Europe’s interest in pacifying Cabo Delgado, northern Mozambique, is independent of the gas projects in that region, the head of European Union (EU) diplomacy, Josep Borrell, said on Friday, September 9, at the end of a visit to the country.
“If there is gas, it is good news for Mozambicans because the revenue from the gas will be for them,” the EU’s high representative for Foreign Affairs and Security Policy told a press conference.
In the morning, on the margins of a military event, Borrell said that the EU helps Mozambique not only out of “generosity” but also because it is in the EU’s interest that the country contributes to global “peace and prosperity”.
Later in the day, Borrell explained that EU support in military training and equipment for Mozambican troops in Cabo Delgado was already in the pipeline “a couple of years before” the current context of natural gas shortages in Europe because of the war in Ukraine.
“Prosperous and secure Mozambique is good for the world” and “Europe’s security starts far from its borders”, he reiterated, to justify the European interest.
“We fight against terrorism in many countries” and stability “is good first for Mozambicans”, he added.

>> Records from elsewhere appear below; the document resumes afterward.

Li -2.251 -3.713 11.084
Ta -8.212 -0.543 11.14
Ta -2.241 -0.543 11.14
O -6.776 0.674 11.084
O -0.804 0.674 11.084
Li -5.214 1.998 11.131
Li -2.271 2.259 11.084
O -6.759 -8.11 11.239
Li -11.177 -6.624 11.249
Li -5.206 -6.624 11.249
O -9.607 -5.275 11.2
O -3.636 -5.275 11.2
O -6.779 -2.139 11.239
Li -5.226 -0.652 11.249
O -3.655 0.696 11.2
O -6.799 3.833 11.239
O -5.262 -9.646 13.147
O -8.105 -6.816 13.104
O -5.282 -3.675 13.147
Li -9.687 -2.323 13.113
Li -3.716 -2.323 13.113
O -8.125 -0.844 13.104
O -2.154 -0.844 13.104
O -5.302 2.297 13.147
Li -3.735 3.648 13.113
O -8.111 -9.643 13.25
Ta -6.687 -8.411 13.194
Li -9.692 -4.966 13.201
Li -3.721 -4.966 13.201
O -8.13 -3.672 13.25
O -2.159 -3.672 13.25
Ta -6.706 -2.44 13.194
Li -3.74 1.005 13.201
Ta -6.726 3.532 13.194
O -5.293 -6.798 13.293
Li -6.69 -5.237 13.297
O -5.313 -0.826 13.293
Li -6.709 0.734 13.297
Li -0.738 0.734 13.297
O -5.333 5.145 13.293
O -6.605 -8.114 15.159
Li -8.17 -6.723 15.155
O -9.74 -5.287 15.202
O -3.769 -5.287 15.202
O -6.625 -2.143 15.159
Li -8.19 -0.751 15.155
Li -2.219 -0.751 15.155
O -3.789 0.684 15.202
O -6.645 3.829 15.159
O -6.577 -11.273 15.348
Li -5.103 -9.706 15.339
O -9.728 -8.135 15.306
Ta -10.968 -6.715 15.258
Ta -4.996 -6.715 15.258
O -6.596 -5.302 15.348
Li -8.451 -3.721 15.251
Li -5.123 -3.735 15.339
Li -2.48 -3.721 15.251
O -9.748 -2.164 15.306
O -3.776 -2.164 15.306
Ta -5.016 -0.744 15.258
O -6.616 0.669 15.348
Li -5.143 2.236 15.339
Li -2.499 2.25 15.251
Li -6.776 -8.203 17.229
O -5.302 -6.636 17.219
Li -6.795 -2.232 17.229
O -5.322 -0.665 17.219
Li -6.815 3.74 17.229
O -5.342 5.307 17.219
Li -9.419 -8.217 17.317
Ta -6.902 -5.223 17.309
O -8.142 -3.803 17.262
O -2.17 -3.803 17.262
Li -9.438 -2.245 17.317
Li -3.467 -2.245 17.317
Ta -6.922 0.749 17.309
Ta -0.951 0.749 17.309
O -2.19 2.169 17.262
O -5.274 -9.795 17.408
O -8.13 -6.651 17.365
Li -9.7 -5.215 17.412
Li -3.728 -5.215 17.412
O -5.293 -3.824 17.408
O -8.149 -0.68 17.365
O -2.178 -0.68 17.365
Li -3.748 0.756 17.412
O -5.313 2.147 17.408
O -6.586 -11.112 19.275
Li -11.18 -6.701 19.27
Li -5.209 -6.701 19.27
O -6.605 -5.14 19.275
O -9.759 -2.295 19.318
O -3.788 -2.295 19.318
Li -5.229 -0.73 19.27
O -6.625 0.831 19.275
O -3.808 3.676 19.318
Ta -5.192 -9.498 19.374
O -6.616 -8.263 19.421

Armed violence led in April 2021 to the suspension of the largest gas project under construction in Mozambique – and largest private investment in Africa, to the tune of 20 billion euros – led by French oil company TotalEnergies.
Some of the largest natural gas reserves in the world are ready to be exploited under the seabed, 40 kilometres off Cabo Delgado, in the Rovuma basin, but insecurity has prevented the construction of onshore liquefaction plants.
The exploitation of those reserves will start before the end of the year by the smallest of the three planned projects, via an autonomous floating platform for extraction, liquefaction and filling of export cargo ships.